Inflation has been surging since last autumn, when the lira slumped after the central bank (CBRT) launched a 500 basis-point easing cycle long sought by President Tayyip Erdogan.
On a month-on-month basis consumer prices rose 5.46 per cent, the Turkish Statistical Institute said, compared with a Reuters poll forecast of 5.7 per cent. Annually, consumer price inflation was forecast to be 61.5 per cent.
“CBRT policies are just not working in countering inflation,” said Tim Ash at BlueBay Asset Management. “Indeed, I think the overwhelming consensus is that the unorthodox policy settings of the CBRT are a major cause of inflation.
“The war in Ukraine is just making things that much worse,” Ash added, nothing the bank had not hit its annual inflation target of 5 per cent since 2011.
The inflation data had little impact on the lira, which was 0.1 per cent weaker against the dollar at 14.71. It tumbled 44 per cent in 2021 and is another 10 per cent weaker so far this year.
TRANSPORT PRICES DOUBLE
Figures also showed the producer price index climbed 9.19 per cent month-on-month in March for an annual rise of 114.97 per cent.
The monthly rise in consumer price inflation was driven by transportation, which includes petrol prices, and education-related items such as text books and school fees, which rose 13.29 per cent and 6.55 per cent respectively.
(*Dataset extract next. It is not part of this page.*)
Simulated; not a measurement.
{"material": "amorphous As₃₃Se₆₇", "family": "selector and phase-change alloys", "design": {"base": "Se", "second": "As", "second_percent": 33, "third": null, "third_percent": 0, "fourth": null, "fourth_percent": 0}, "nominal_atomic_percent": {"As": 33.0, "Se": 67.0}, "method": "One cell of this glass, which learned potentials quenched from the melt and DFT then relaxed. One cell's values scatter about the glass's. The melts were cooled under a load, which was chosen to bring six trial glasses near their measured densities. So fast a quench leaves more disorder than a real glass has, and the composition may really crystallise or unmix. VASP then calculated the cells in r²SCAN+rVV10 at one k-point, without spin. A cell counts as relaxed if no force is over 0.15 eV/Å. A learned potential proposes how the ions follow a strain or a field, and directions in which it slides are pinned. That can leave one cell's modulus a fifth too high. The moduli are Voigt's averages, an upper bound. Neighbours are counted within 0.4 Å of the sum of their covalent radii but not across four-membered rings, and their means are over the atoms. The mean bond length averages each kind of bond's median. The formation energy is from the elements' crystals and molecules, whose runs had their own cutoff and k-meshes, with no correction. The electrons' responses are plain r²SCAN's. The spectrum is of independent electrons on a finer mesh, with the empty bands raised by HSE06's shift. Tauc's line is fitted where α is 100,000 to 400,000 per cm. The index is at 1550 nm, from that spectrum alone. The index leaves out the defects' absorption, below the Tauc gap or under 0.25 eV in r²SCAN. A nearly gapless cell's index can be a fifth from the others'.", "check_against_measurements": {"summary": "Against measurements on chalcogenide films and glasses, this method's mean error, and its root-mean-square error in a change, were: density 3% low and 4% (32 cases, and 1 with no value); Young's modulus 14% low and 20% (32 cases); index 7% high and 11% (18 cases); dielectric constant κ 4% high and 24% (8 cases, and 2 with no value); Tauc gap 22% low and 29% (27 cases). Over amorphous materials of all sorts, they were 1% high and 2% for 50 bond lengths, and 1% high and 13% for 53 coordination numbers. Between like materials the Tauc gap did no better than predicting no change. There were too few cases to judge dielectric constant κ. No formation energy or thermal conductivity was compared.", "properties": {"density": {"bar": "met", "least_change_taken_as_resolved": "10%"}, "Young's modulus": {"bar": "missed, with an error in a change of 20%, against a bar of 13% and 44% for predicting no change", "least_change_taken_as_resolved": "22%"}, "refractive index": {"bar": "missed, with an error in a change of 11%, against a bar of 3.5% and 22% for predicting no change", "least_change_taken_as_resolved": "13%"}, "mean bond length": {"bar": "missed, with an error in a change of 2.7% among films, against a bar of 2% and 22% for predicting no change", "least_change_taken_as_resolved": "4%"}, "mean coordination number": {"bar": "missed, with an error in a change of 13% (15% among films), against a bar of 10% and 69% for predicting no change", "least_change_taken_as_resolved": "17%"}}, "failed": {"Tauc gap, between like materials": "an error in a change of 29%, against a bar of 9% and 24% for predicting no change"}}, "atoms_in_the_cell": {"As": 32, "Se": 65}, "density_g_per_cm3": 4.34, "youngs_modulus_gpa": 14.386, "mean_coordination": 2.33, "mean_bond_length_angstrom": 2.418, "formation_energy_ev_per_atom": -0.024, "bulk_modulus_gpa": 11.946, "shear_modulus_gpa": 5.536, "failures": [], "structure_from_the_learned_potential": {"cubic_cell_side_angstrom": 14.127, "positions_angstrom": {"As": [[11.046, 11.984, 7.142], [6.469, 3.526, 2.033], [12.857, 9.068, 5.513], [7.032, 2.303, 9.781], [0.572, 6.178, 10.139], [10.103, 2.298, 0.659], [4.388, 6.421, 8.679], [8.237, 11.333, 12.467], [10.091, 2.382, 11.246], [13.073, 3.351, 10.816], [13.549, 13.432, 9.381], [5.323, 7.793, 12.038], [11.865, 13.763, 2.35], [8.96, 2.239, 4.248], [7.544, 8.728, 4.984], [13.481, 2.8, 3.768], [4.992, 0.643, 13.762], [0.852, 0.901, 6.554], [0.488, 9.743, 10.699], [12.357, 11.72, 11.978], [5.376, 7.207, 1.282], [7.746, 13.556, 5.918], [4.009, 11.153, 13.941], [13.491, 6.624, 2.498], [8.861, 6.262, 7.851], [12.933, 10.573, 1.455], [10.301, 5.869, 4.726], [4.659, 13.868, 4.202], [8.336, 13.16, 9.382], [3.856, 2.838, 8.91], [9.476, 9.648, 1.712], [1.77, 4.211, 1.724]], "Se": [[0.602, 9.047, 4.219], [3.521, 6.609, 10.915], [0.448, 11.138, 12.68], [11.244, 11.719, 14.097], [7.737, 9.138, 13.296], [6.548, 2.67, 4.29], [8.879, 7.908, 11.651], [8.863, 0.882, 2.227], [12.335, 1.377, 0.781], [10.222, 4.58, 6.764], [4.356, 3.267, 11.311], [8.418, 7.799, 2.891], [7.166, 6.623, 6.155], [0.92, 4.359, 11.706], [14.0, 12.63, 2.15], [13.053, 11.491, 5.94], [7.189, 11.965, 7.614], [9.85, 12.662, 5.14], [13.7, 4.786, 0.932], [3.352, 10.925, 6.039], [13.601, 8.116, 7.774], [1.728, 11.685, 7.63], [3.126, 7.701, 0.365], [2.814, 9.777, 1.43], [9.005, 1.08, 12.996], [5.988, 3.542, 8.037], [8.749, 1.212, 8.44], [0.888, 1.176, 8.997], [5.137, 8.914, 4.397], [6.581, 12.395, 4.153], [7.475, 12.414, 0.353], [2.713, 4.793, 8.083], [12.689, 5.848, 4.69], [11.035, 6.231, 1.286], [2.924, 9.729, 10.457], [14.033, 7.755, 11.89], [11.818, 0.057, 7.885], [11.619, 8.796, 8.841], [2.852, 12.225, 4.17], [8.396, 4.022, 10.734], [9.684, 4.195, 3.059], [3.324, 13.306, 0.675], [6.059, 5.973, 13.463], [11.248, 10.381, 3.192], [3.037, 1.864, 6.064], [2.95, 11.952, 9.601], [4.587, 0.156, 6.571], [3.218, 8.22, 7.543], [11.386, 3.973, 12.507], [9.856, 8.424, 7.351], [3.859, 7.287, 5.45], [3.329, 1.28, 12.109], [6.362, 13.703, 10.698], [10.928, 8.292, 0.251], [12.703, 5.13, 9.255], [4.473, 2.473, 1.112], [12.713, 14.104, 11.56], [6.959, 7.584, 10.232], [12.271, 0.826, 4.415], [0.02, 3.101, 6.115], [5.073, 5.356, 2.811], [1.352, 1.994, 2.73], [1.58, 5.801, 3.479], [6.232, 11.367, 11.135], [5.987, 10.801, 1.192]]}}, "structure_relaxed_by_dft": {"cubic_cell_side_angstrom": 14.23, "positions_angstrom": {"As": [[11.183, 11.884, 6.687], [6.73, 3.512, 1.923], [13.112, 9.118, 5.403], [6.919, 2.33, 9.884], [0.518, 6.446, 10.572], [9.998, 2.065, 0.296], [4.194, 6.394, 8.992], [8.428, 11.316, 12.255], [10.034, 2.636, 11.141], [12.989, 3.646, 11.124], [13.356, 13.578, 9.153], [5.528, 7.898, 12.247], [12.031, 13.835, 2.007], [9.352, 1.95, 3.882], [6.994, 9.126, 5.729], [13.672, 2.849, 3.54], [5.02, 0.775, 13.987], [0.934, 0.854, 6.476], [0.526, 10.011, 10.742], [12.378, 11.946, 11.76], [5.748, 7.334, 1.334], [7.934, 13.519, 5.83], [4.153, 11.316, 14.035], [0.153, 6.215, 3.699], [8.969, 6.861, 8.122], [12.904, 10.633, 0.907], [9.931, 5.488, 4.253], [4.713, 13.864, 4.34], [8.529, 13.388, 9.477], [3.645, 2.792, 9.258], [9.329, 9.707, 2.039], [1.866, 4.445, 1.347]], "Se": [[0.681, 8.624, 3.894], [3.551, 6.837, 11.294], [0.39, 11.599, 12.549], [11.195, 11.821, 13.849], [8.411, 9.046, 13.095], [7.084, 2.793, 4.198], [8.974, 7.977, 11.106], [8.929, 0.565, 1.925], [12.327, 1.369, 0.393], [9.881, 4.631, 7.613], [4.115, 3.324, 11.615], [8.456, 8.403, 3.919], [7.139, 6.832, 6.531], [0.605, 4.696, 12.244], [14.11, 12.583, 1.648], [13.374, 11.521, 5.623], [7.782, 11.971, 7.657], [9.925, 12.629, 4.733], [14.022, 5.723, 1.36], [2.986, 10.964, 6.044], [13.93, 8.253, 7.59], [1.567, 11.841, 7.772], [3.423, 7.764, 0.488], [2.92, 9.878, 1.365], [8.94, 1.0, 12.614], [5.725, 3.521, 8.219], [8.663, 1.361, 8.488], [0.497, 1.294, 8.846], [4.831, 8.709, 4.584], [6.573, 12.284, 4.257], [7.562, 12.371, 0.014], [2.447, 4.761, 8.519], [11.529, 5.088, 6.017], [11.445, 6.993, 3.119], [2.966, 10.011, 10.586], [14.169, 8.177, 12.169], [11.637, 14.117, 7.514], [11.891, 8.992, 8.55], [2.786, 12.367, 4.19], [8.224, 4.172, 10.733], [10.462, 3.733, 2.701], [3.601, 13.402, 0.945], [6.338, 6.058, 13.621], [11.44, 10.559, 2.875], [3.167, 1.763, 6.23], [2.98, 12.183, 9.609], [4.692, 0.008, 6.711], [3.084, 8.218, 7.837], [11.163, 4.115, 12.712], [10.266, 8.447, 6.917], [3.747, 7.07, 5.846], [3.18, 1.344, 12.523], [6.387, 13.543, 10.668], [10.217, 7.589, 1.203], [12.722, 5.487, 9.618], [4.597, 2.469, 1.459], [12.462, 0.095, 11.269], [6.785, 7.528, 10.208], [12.666, 0.735, 4.065], [0.301, 3.077, 5.826], [5.796, 5.512, 2.928], [1.232, 2.191, 2.1], [2.446, 5.472, 3.46], [6.411, 11.191, 10.879], [6.181, 10.743, 0.976]]}}, "run_times": ["melt and quench on a learned NEP in LAMMPS, and an anneal on PET-MAD-S 1.6, 6 runs (97 to 103 atoms): 703 to 1,156 s each on 4 vCPUs (AMD EPYC, Intel Xeon).", "r²SCAN+rVV10 relaxation in VASP, 6 runs (97 to 103 atoms): 411 to 2,178 s each on 16 vCPUs (AMD EPYC, Intel Xeon).", "r²SCAN response to a field in VASP, 3 runs (97 to 103 atoms): 2,157 to 2,661 s each on 16 vCPUs (AMD EPYC).", "r²SCAN+rVV10 force constants in VASP, 3 runs (97 to 103 atoms): 577 to 978 s each on 16 vCPUs (AMD EPYC, Intel Xeon).", "r²SCAN+rVV10 elastic constants in VASP, 6 runs (97 to 103 atoms): 636 to 1,660 s each on 16 vCPUs (AMD EPYC, Intel Xeon).", "HSE06 levels in VASP, 4 runs (97 to 103 atoms): 193 to 288 s each on 16 vCPUs (AMD EPYC).", "r²SCAN optical spectrum in VASP, 4 runs (97 to 103 atoms): 385 to 780 s each on 16 vCPUs (AMD EPYC, Intel Xeon).", "r²SCAN response to a field in VASP, with no result: 65 s on 16 vCPUs (Intel Xeon)."]}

Rising energy prices in particular have drawn public protests in recent months.
Annually, the transportation group led the rise, up 99.12 per cent, followed by food and non-alcoholic drink prices, at 70.33 per cent, and furniture prices at 69.26 per cent.
Economists marked up inflation expectations at a global level following the Russian invasion of Ukraine, with energy prices hitting multi-year highs as the West sanctioned Moscow. Turkey imports almost all of its energy needs.
Economists see Turkish price rises remaining high for the rest of the year, with the median estimate for year-end inflation at 52.2 per cent, up from 38 per cent in a Reuters poll conducted a month ago.
The government has said inflation will fall with its new economic programme, which prioritises low interest rates to boost production and exports and aims to achieve a current account surplus. Government officials have said inflation will fall to single digits next year.
The central bank held its key policy rate steady at 14 per cent in three meetings this year and said measures and policy steps will prioritise “lira-isation” in the market as it seeks to support the currency.